- **What you need to do**
According to the supplied passage on model portfolios, by what percentage has HOAX 2.0 fallen since its inception on April 5th?

- **Supplied passage**

==*==

I have seven alternative ways to invest your funds these days:
- PREFS. If you are afraid of the stock market, and you should be, just avoid it altogether with the fixed-income names in my PREFS model portfolio
- HOAX. I talked to a client last week with a HOAX portfolio and some other hydrocarbon holdings in his broader portfolio, as well. I said "(name redacted) your portfolio is extremely aggressive and not diversified...and I LOVE IT!!!" We are winning, and dammit, this ride is not going to end until Putin is removed (sadly, a longshot) ESG is removed from investors' collective psyche (not gonna happen) or there is demand destruction for oil and natural gas, which takes years to manifest itself.
- HOAX 2.0 Unlike HOAX's extraordinary 46.19% gain (and 101% stagger versus its benchmark, Cathie Wood's leaky (ARKK) ) HOAX 2.0 has really shined only from a relative perspective. HOAX 2.0 has fallen 2.7% since inception on April 5th, but has crushed its benchmark, the (QQQ) s, which have fallen 14% in the same time period. Similarly, DFNCE has fallen 7.8% since inception on 4/25, but it has so roundly outperformed its benchmark, TSLA (the stagger is just under 20%,) that I am trumpeting its relative performance.
- SHORT and FKBGT are producing reinvested returns in the double digits and the short-only performance of FKBGT (+27.88%, i.e. the shorts have declined that much, in aggregate ) and SHORT (5.7%) has been truly gratifying.
- DEATH has been the laggard among my model portfolios, as its short-only names have actually increased 12.7% since inception at midday May 11th. Carvana (CVNA) has plotzed, but the other nine names have risen, some substantially. Which begs the question, who is buying fundamentally-challenged names into a recession? Until DEATH reverses its signs of life, we are nowhere near a bottom in the US stock market.

==*==

- **Recorded data**
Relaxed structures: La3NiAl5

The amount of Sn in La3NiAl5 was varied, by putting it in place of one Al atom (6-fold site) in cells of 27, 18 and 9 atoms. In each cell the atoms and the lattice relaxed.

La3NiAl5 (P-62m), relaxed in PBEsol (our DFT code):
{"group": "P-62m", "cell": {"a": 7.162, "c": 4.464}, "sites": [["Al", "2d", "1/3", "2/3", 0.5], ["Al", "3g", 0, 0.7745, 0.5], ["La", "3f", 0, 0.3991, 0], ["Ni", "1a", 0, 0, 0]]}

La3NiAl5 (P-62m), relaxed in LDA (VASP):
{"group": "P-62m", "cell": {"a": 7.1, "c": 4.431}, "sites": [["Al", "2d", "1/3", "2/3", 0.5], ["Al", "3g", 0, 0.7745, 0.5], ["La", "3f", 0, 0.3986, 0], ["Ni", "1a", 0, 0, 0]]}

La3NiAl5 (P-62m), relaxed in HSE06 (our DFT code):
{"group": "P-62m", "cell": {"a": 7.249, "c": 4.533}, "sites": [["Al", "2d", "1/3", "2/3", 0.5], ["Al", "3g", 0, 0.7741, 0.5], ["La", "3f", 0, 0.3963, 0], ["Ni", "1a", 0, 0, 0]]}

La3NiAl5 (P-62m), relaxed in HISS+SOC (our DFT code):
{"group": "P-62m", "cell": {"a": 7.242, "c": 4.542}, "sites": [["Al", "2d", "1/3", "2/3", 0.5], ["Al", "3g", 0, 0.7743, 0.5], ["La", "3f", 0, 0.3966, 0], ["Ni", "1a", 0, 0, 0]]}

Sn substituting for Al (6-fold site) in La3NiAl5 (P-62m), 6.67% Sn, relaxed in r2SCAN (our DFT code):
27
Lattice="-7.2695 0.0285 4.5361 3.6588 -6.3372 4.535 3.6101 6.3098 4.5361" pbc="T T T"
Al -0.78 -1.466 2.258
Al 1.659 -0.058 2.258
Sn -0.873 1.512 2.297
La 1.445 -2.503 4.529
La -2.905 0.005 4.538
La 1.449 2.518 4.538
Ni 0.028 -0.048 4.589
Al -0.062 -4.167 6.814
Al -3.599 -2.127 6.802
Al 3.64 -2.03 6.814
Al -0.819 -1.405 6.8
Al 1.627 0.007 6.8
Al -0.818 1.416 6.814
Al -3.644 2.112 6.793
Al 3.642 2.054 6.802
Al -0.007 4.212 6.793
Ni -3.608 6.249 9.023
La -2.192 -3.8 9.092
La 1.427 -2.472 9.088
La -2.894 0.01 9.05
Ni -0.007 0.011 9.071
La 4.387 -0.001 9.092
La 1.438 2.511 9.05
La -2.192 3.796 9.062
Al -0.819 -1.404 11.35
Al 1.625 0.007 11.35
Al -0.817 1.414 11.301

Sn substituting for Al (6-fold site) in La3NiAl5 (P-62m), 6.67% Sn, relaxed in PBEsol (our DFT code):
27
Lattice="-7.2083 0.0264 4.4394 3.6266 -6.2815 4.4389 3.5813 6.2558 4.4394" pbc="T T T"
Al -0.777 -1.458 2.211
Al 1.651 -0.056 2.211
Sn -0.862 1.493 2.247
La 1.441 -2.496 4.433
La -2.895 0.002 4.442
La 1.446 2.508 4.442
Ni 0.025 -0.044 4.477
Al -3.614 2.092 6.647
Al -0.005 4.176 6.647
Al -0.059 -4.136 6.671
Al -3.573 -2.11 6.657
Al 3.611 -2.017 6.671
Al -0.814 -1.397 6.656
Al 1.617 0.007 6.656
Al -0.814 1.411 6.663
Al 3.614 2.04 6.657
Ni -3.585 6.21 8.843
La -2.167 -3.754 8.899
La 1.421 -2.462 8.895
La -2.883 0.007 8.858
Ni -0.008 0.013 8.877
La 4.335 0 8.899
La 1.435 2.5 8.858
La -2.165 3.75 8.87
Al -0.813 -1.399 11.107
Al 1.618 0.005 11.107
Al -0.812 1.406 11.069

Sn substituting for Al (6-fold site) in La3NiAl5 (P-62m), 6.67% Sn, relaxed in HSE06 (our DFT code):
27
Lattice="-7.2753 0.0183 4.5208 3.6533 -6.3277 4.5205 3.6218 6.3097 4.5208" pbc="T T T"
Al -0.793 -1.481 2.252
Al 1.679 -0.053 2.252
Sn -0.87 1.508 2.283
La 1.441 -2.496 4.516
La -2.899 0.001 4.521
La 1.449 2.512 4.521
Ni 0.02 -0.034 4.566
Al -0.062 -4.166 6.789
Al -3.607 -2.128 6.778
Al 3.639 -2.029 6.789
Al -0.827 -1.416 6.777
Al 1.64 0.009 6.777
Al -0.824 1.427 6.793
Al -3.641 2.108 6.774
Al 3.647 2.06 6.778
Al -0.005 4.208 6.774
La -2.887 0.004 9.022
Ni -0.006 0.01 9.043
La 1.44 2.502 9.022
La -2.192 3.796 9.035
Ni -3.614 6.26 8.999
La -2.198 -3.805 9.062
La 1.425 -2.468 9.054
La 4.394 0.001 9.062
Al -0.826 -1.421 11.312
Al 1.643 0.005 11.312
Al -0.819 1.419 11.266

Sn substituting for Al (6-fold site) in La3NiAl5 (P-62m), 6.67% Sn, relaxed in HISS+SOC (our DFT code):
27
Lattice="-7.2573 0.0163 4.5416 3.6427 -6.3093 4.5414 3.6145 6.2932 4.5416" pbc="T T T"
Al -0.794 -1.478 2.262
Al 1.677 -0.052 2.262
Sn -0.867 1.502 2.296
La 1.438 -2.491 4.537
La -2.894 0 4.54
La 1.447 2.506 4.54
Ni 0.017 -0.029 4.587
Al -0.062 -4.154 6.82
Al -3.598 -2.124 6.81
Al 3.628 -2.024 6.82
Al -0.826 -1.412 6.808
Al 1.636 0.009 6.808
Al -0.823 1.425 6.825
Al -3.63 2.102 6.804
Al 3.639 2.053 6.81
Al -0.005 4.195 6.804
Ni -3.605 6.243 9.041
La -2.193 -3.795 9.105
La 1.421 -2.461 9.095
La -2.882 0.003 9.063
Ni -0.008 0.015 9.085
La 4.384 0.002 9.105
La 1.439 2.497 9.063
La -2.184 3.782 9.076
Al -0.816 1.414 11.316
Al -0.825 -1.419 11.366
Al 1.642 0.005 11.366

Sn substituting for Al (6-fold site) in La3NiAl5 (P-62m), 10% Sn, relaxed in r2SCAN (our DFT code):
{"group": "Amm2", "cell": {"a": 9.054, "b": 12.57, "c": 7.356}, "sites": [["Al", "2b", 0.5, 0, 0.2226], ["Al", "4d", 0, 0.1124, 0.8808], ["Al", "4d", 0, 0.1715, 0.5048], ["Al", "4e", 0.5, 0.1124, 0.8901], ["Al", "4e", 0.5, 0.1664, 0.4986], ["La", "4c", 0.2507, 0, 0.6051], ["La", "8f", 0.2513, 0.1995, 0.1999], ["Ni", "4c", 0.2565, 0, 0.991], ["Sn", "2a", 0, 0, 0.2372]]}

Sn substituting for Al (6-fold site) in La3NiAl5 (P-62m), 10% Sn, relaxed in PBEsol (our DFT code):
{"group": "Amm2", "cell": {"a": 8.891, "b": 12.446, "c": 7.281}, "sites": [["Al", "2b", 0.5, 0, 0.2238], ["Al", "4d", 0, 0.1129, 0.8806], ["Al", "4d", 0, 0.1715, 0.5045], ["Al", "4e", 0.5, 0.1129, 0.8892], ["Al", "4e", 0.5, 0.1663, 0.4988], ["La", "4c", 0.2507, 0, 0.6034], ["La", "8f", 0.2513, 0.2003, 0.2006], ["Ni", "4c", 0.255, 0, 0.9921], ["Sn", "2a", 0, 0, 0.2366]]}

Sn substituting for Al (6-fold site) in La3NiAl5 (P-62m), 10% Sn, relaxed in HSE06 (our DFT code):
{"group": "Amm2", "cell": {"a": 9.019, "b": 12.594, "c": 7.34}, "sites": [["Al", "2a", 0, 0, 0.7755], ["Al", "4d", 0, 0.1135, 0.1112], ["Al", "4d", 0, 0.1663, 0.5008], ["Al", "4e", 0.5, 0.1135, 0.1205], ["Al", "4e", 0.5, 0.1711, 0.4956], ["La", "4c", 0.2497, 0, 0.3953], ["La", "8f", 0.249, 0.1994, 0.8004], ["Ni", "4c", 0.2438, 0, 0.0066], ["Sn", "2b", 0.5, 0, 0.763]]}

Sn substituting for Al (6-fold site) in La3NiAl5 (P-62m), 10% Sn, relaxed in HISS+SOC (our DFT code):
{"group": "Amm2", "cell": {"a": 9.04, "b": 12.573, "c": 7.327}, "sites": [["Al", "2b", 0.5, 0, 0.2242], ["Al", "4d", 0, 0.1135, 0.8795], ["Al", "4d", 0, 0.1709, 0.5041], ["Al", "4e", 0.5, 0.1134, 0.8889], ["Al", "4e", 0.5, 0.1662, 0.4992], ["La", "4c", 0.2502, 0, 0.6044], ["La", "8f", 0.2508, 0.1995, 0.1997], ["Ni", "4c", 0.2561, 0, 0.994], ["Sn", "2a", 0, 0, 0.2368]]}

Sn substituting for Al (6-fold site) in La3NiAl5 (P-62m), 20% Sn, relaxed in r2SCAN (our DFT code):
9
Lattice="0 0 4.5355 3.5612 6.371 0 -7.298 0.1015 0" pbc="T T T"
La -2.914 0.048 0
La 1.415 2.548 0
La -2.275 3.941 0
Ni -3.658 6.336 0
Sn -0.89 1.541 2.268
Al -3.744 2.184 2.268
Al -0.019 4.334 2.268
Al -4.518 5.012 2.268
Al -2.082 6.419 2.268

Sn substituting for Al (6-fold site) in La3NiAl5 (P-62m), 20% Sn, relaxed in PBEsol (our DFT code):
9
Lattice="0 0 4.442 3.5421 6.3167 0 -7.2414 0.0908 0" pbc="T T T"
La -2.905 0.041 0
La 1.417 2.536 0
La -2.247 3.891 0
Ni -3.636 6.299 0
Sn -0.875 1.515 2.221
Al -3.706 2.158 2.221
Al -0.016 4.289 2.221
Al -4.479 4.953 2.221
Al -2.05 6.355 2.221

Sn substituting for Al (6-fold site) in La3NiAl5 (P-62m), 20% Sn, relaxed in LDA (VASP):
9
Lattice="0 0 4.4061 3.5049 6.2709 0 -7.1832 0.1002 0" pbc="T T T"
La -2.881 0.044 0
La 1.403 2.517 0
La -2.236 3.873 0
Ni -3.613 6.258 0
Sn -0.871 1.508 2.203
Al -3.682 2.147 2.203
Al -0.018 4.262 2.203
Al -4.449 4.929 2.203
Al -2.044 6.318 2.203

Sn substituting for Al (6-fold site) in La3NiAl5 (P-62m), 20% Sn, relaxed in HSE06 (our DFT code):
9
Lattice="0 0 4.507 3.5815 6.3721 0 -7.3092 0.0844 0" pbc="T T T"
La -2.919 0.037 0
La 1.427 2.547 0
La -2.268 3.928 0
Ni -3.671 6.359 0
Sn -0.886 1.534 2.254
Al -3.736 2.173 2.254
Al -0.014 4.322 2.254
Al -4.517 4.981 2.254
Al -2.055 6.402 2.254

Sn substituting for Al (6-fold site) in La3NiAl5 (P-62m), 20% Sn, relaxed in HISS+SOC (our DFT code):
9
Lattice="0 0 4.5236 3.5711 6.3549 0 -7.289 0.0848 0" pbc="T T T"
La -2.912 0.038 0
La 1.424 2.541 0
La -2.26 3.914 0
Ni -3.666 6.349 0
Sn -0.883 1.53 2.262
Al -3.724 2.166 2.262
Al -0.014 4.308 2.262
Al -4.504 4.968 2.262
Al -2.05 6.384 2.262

==*==

- **Solution**
2.7%